Unfortunately, Turing was oppressed by the very government he had contributed greatly to. He was prosecuted in 1952 for acting out his homosexual orientation, which was then a crime in Britain. He reluctantly accepted the punishment of chemical castration in place of imprisonment. About two years later, Turing died from cyanide poisoning. Officially his death is listed as suicide, but some experts claim his death may have been an accidental poisoning.
“Amongst the qualities a hero should have, I would include determination, loyalty, courage, perseverance, patience, focus, intrepidity and selflessness.”–Ricky Martin
So, who else does Jonathan hold in high esteem? My pal said he really likes astronaut Buzz Aldrin. Of course, he was the second person to walk on the Moon. A lot of people don’t know that Aldrin was a U.S. Air Force fighter pilot during the Korean War. He flew several combat missions and shot down two MiG jet fighters. After Aldrin’s stint with NASA, he became Commandant of the Air Force’s Test Pilot School. He is a visionary thinker and an outspoken critic of Moon-landing deniers.

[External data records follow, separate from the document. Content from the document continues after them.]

DFT results

According to DFT-PBEsol, SrAl₂H₂ (P3̄m1, no. 164) has an average volume per atom of 16.0 A^3/atom. In experiments on it, the volume is 16.75 Å³/atom (diffraction). According to PET-OMAD-S (machine-learned potential), cuprite Cu₂O (at 8 GPa) has an average volume per atom of 11.9 A^3/atom. As measured, Cu2O (Pn-3m) at ambient pressure has a volume of 12.96 Å³/atom (diffraction). At the SOGGA level, rock salt ScN (+4.5% [111] uniaxial strain) shows an average volume per atom of 11.5 A^3/atom. Experimentally, unstrained ScN (Fm-3m) has a volume of 10.94 Å³/atom (diffraction). At the PET-OMat-S (machine-learned potential) level, ordered Si₀.₄₃₇₅Ge₀.₅₆₂₅ (P3m1, no. 156) shows an average volume per atom of 22.2 A^3/atom.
Computed values

| Compound | Symmetry | Method | States at the Fermi level [per eV per atom] |
|---|---|---|---|
| triclinic MnRhTiTe4 | P1 | r2SCAN | 0.36 |
| cubic ThPb3 | Pm-3m | r2SCAN | 0.76 |
| Mg2NiIr5B2 | P4/mbm | r2SCAN | 0.37 |
| hexagonal Y3Mg3PtGe2 | P-62m | r2SCAN | 0.29 |
| orthorhombic ErIrGe | Pnma | r2SCAN | 0.30 |
| Sr2AgAu3Al4 | P-4m2 | r2SCAN | 0.45 |
| orthorhombic NbCoNi2 | Amm2 | r2SCAN | 0.26 |
| tetragonal Ca8Bi5S | I-4 | r2SCAN+rVV10 | 0.45 |
| Ta2GaC MAX phase | P63/mmc | r2SCAN | 0.38 |
| orthorhombic Ta2Ru5P | Pbam | r2SCAN | 0.33 |
| hexagonal Zr2V3Fe | P63/mmc | r2SCAN | 0.81 |
| tetragonal BaMgPdSn2 | I-4m2 | r2SCAN | 0.39 |
| tetragonal MgPt6Ge | P4/mmm | r2SCAN | 0.64 |
| orthorhombic ordered Mg0.5Cd0.5 | Pmma | r2SCAN | 0.27 |
| tetragonal Ti2PtZn2 | I4/mmm | r2SCAN | 0.42 |
| hexagonal ScCu2In | P63/mmc | r2SCAN | 0.35 |
| FeCo2Ni9 | P4/mmm | r2SCAN | 0.84 |
| tetragonal CeCuSb2 | P4/nmm | r2SCAN | 0.48 |
| triclinic Cu3Ag17 | P1 | r2SCAN | 0.25 |
| rhombohedral Cs3CePa3Se8 | R-3m | r2SCAN+rVV10 | 0.51 |
| LiEuGdS3 | C2/m | r2SCAN | 0.22 |
| tetragonal Ba2FeReO6 | I4/mmm | r2SCAN+U | 0.28 |
| monoclinic AgZn2Ga8 | C2/m | r2SCAN | 0.27 |
| Y2Pt5Ga4 | Fmmm | r2SCAN | 0.39 |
a-Se$_{0.68}$Ge$_{0.32}$ was studied in r2SCAN with HSE06's shift (remark: a learned potential made the glass), where its refractive index (1550 nm) equals 2.484.

amorphous Sb40Se47S13 was studied in r2SCAN with HSE06's shift (remark: a learned potential made the glass), where its refractive index (1550 nm) equals 3.222.

amorphous silicon magnesium oxynitride (Mg/(Si+Mg) = 0.14, N/(N+O) = 0.69) was studied in r2SCAN with HSE06's shift (remark: a learned potential made the glass), where its calculated Tauc bandgap E$_{g}$ equals 4.77 eV and its refractive index (633 nm) equals 1.882.

a-Si$_{0.5}$B$_{0.34}$Al$_{0.16}$O$_{1.75}$ was studied in r2SCAN with HSE06's shift (remark: a learned potential made the glass), where its calculated Tauc bandgap E$_{g}$ equals 7.42 eV and its refractive index (633 nm) equals 1.477.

DFT results

With MACE-MPA-0 (machine-learned potential), we obtain for Ti2PtAl3 in P63/mmc a bulk modulus of 123 GPa.
With SevenNet-0 (machine-learned potential), we obtain for Sr₂AlBiO₆ in I4/m a minimum optical phonon frequency ω_min at the Γ point (imaginary modes negative) of -50.42 1/cm.
Calculations on RhCo3Ag3Au in P-4m2 with WC yield an electronic density of states near the Fermi level (within about 0.2 eV) of 1.128 states/eV per atom, a spin polarization near E_F of -68.61 % and a max. atomic spin moment m_s of 1.824 μ_B.
Calculations on Zn₄Pb₃Se₃Te₄ in R3m (fixed Zn₄Hg₃Se₃Te₄ cell) with vdW-DF2 yield a computed smallest direct gap of 0.815 eV.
Simulation summary

With r2SCAN+U, we obtain for CuNi2CrO6 (R3) a D$_{calc}$ of 5.82 g cm⁻³, a formation energy with respect to competing phases of 108 meV per atom and a D(E$_F$) of 0.46 per eV per atom.
With r²SCAN, we obtain for HgMnS$_2$ (R3m) a max. atomic moment of 4.18 Bohr magnetons, a saturation magnetisation μ_0M_s of 0.00 T and a ferromagnetic stabilization energy relative to the lowest competing magnetic order of -81.4 meV per magnetic atom.
Calculations on CuAuCrO$_5$ (C2/m) with r2SCAN+U yield a max. atomic moment of 0.42 Bohr magnetons, a saturation magnetisation μ_0M_s of 0.00 T and a ferromagnetic stabilization energy relative to the lowest competing magnetic order of -42 meV per magnetic atom.
With r²SCAN, we obtain for Sc$_2$GaN$_3$ (Pmn2$_1$) a formation energy per atom of -1.6 eV atom⁻¹.
With r2SCAN+rVV10, we obtain for WSb2Se5 (P3) a D$_{calc}$ of 6.75 g cm⁻³, a formation energy with respect to competing phases of 41 meV per atom and an atomization energy per atom of 3.81 eV atom⁻¹.
With r²SCAN, we obtain for tetragonal YNbO$_4$ a formation energy per atom of -3.5 eV atom⁻¹.
Calculations on Si3O4N2H2 (I-42d) with r2SCAN+rVV10 yield a D$_{calc}$ of 2.30 g cm⁻³, a formation energy with respect to competing phases of 37 meV per atom and an atomization energy per atom of 5.65 eV atom⁻¹.
Calculations on CrHfNSe$_2$ (R$\bar{3}$m) with r2SCAN+rVV10 yield a volume per atom of 17 A^3/atom.
With PBEsol, we obtain for Mn$_2$Fe$_5$Be$_6$ (R$\bar{3}$m) a D$_{calc}$ of 6.32 g cm⁻³, a formation energy with respect to competing phases of 61 meV per atom and a D(E$_F$) of 0.77 per eV per atom.
With r²SCAN, we obtain for the (010) surface of NaCuMn2Se3 (Cmcm) a VBM depth below vacuum of 4.1 eV.
With r²SCAN, we obtain for TaWNi$_6$ (Pmm2) a volume per atom of 12 A^3/atom.
Calculations on LiCuIn$_2$Te$_4$ (P222$_1$) with r2SCAN+rVV10 yield a bulk modulus B of 39 GPa.
Experimentally, MnBi (NiAs type, low-temperature phase, P63/mmc) has a saturation moment per atom of 1.92 μB. With r2SCAN+rVV10, we obtain for MnBi (P4/nmm) a net magnetic moment μ of 2.0 μ_B/atom.
With r2SCAN+rVV10, we obtain for Mn$_2$PdBi$_2$ (P3m1) a net magnetic moment μ of 0.9 μ_B/atom.
Calculations on Cu$_2$GaO$_4$ (Imma) with r2SCAN+U+rVV10 yield a bulk modulus B of 197 GPa.
Calculations on ScOBr (Pmmn) with r2SCAN+D4 yield a shear modulus of 24 GPa and a modulus of elasticity of 58 GPa.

{"compound": "PbB2Te4", "space_group": "I422", "method": "PET-OMat-S (machine-learned potential)", "V/N [Å³/atom]": 28.3}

Calculated properties

V4CaO8 (P1), neutral vanadium vacancy (site 2 of 4), 26-atom supercell; r2SCAN (remark: doubtful: the cells may differ in a second way, such as a distortion that only some of them made, so their differences needn't come from the stated change); largest atomic shift in the host crystal: 1.426 Å
FeMn2B2 (P4/mbm), neutral B vacancy, 40-atom supercell; r2SCAN; largest atomic shift in the host crystal: 0.070 Å
WV3 (Fm-3m), neutral H interstitial defect, 32-atom supercell; r2SCAN; largest atomic shift in the host crystal: 0.092 Å
W2LuKO8 (C2/c), neutral Lu self-interstitial, 48-atom supercell; r2SCAN; largest atomic shift in the host crystal: 0.744 Å
Ir2Fe (P2_1/m), neutral H interstitial defect, 24-atom supercell; PBEsol; largest atomic shift in the host crystal: 0.054 Å
Ag2Au7 (P-31m), neutral Ar interstitial defect, 27-atom supercell; r2SCAN; largest atomic shift in the host crystal: 0.503 Å
Ge5Si7 (P-4m2), neutral Ge self-interstitial, 48-atom supercell; r2SCAN; largest atomic shift in the host crystal: 0.116 Å
In5AgY3 (P31m), neutral H interstitial defect, 27-atom supercell; r2SCAN; largest atomic shift in the host crystal: 0.189 Å
Cu8Pt2Rh (C2/m), neutral C interstitial defect, 33-atom supercell; r2SCAN; largest atomic shift in the host crystal: 0.122 Å
ZnPt5As (P4/mmm), neutral B interstitial defect, 28-atom supercell; r2SCAN; largest atomic shift in the host crystal: 0.298 Å
Pb8SSe7 (Pmmm), neutral S interstitial, 32-atom cell; r2SCAN; largest atomic shift in the host crystal: 0.976 Å
Sr3Gd4O9 (R3), neutral Sr interstitial, 32-atom cell; PBEsol; largest atomic shift in the host crystal: 1.401 Å
Mg3Zr (P4/mmm), neutral H interstitial, 32-atom cell; r2SCAN; largest atomic shift in the host crystal: 0.081 Å
CuSc3 (Immm), neutral Cu self-interstitial, 36-atom supercell; r2SCAN; largest atomic shift in the host crystal: 0.682 Å
VTi3C2 (P6_3/mmc), neutral N interstitial defect, 48-atom supercell; r2SCAN (remark: doubtful: the cells may differ in a second way, such as a distortion that only some of them made, so their differences needn't come from the stated change); largest atomic shift in the host crystal: 0.199 Å
WZr3N6 (Cmc2_1), neutral W self-interstitial, 40-atom supercell; PBEsol; largest atomic shift in the host crystal: 0.657 Å
Sc5Pd2As (Fmmm), neutral Sc interstitial, 32-atom cell; r2SCAN; largest atomic shift in the host crystal: 1.345 Å
NbSc6O12 (R-3), neutral H interstitial defect, 38-atom supercell; r2SCAN; largest atomic shift in the host crystal: 0.225 Å
Ge3Si2 (I-4m2), neutral Si self-interstitial, 30-atom supercell; r2SCAN; largest atomic shift in the host crystal: 2.253 Å
Sn2Au9Ca3 (C2/m), neutral He interstitial defect, 28-atom supercell; r2SCAN; largest atomic shift in the host crystal: 0.723 Å
YCs3F6 (P-1), neutral Kr interstitial defect, 30-atom supercell; HSE06; largest atomic shift in the host crystal: 1.081 Å
Si6CGe5 (C222), neutral Si vacancy (next to 1 C), 24-atom supercell; r2SCAN; largest atomic shift in the host crystal: 0.483 Å
KRb4I5 (Immm), neutral K self-interstitial, 30-atom supercell; r2SCAN; largest atomic shift in the host crystal: 0.507 Å
InCuPd2 (P4/mmm), neutral B interstitial defect, 32-atom supercell; r2SCAN; largest atomic shift in the host crystal: 0.166 Å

Meantime, I mentioned one other hero who has been a role-model for many of us media workers. Walter Cronkite was the journalists’ journalist and was known as being “the most trusted man in America”. Cronkite was one of my many superheroes.
Jonathan noted that it’s very important to choose your heroes wisely. If you choose one who has a lot of flaws, you can get distracted from creating a good life.
I stated that I gave up on having heroes long ago, because human heroes end up having disappointing flaws, and mythical heroes are usually heroic because of supernatural or unattainable powers. Instead of heroes, I have a short list of people who I greatly admire. Some are famous, and some are family and close friends I’ve known.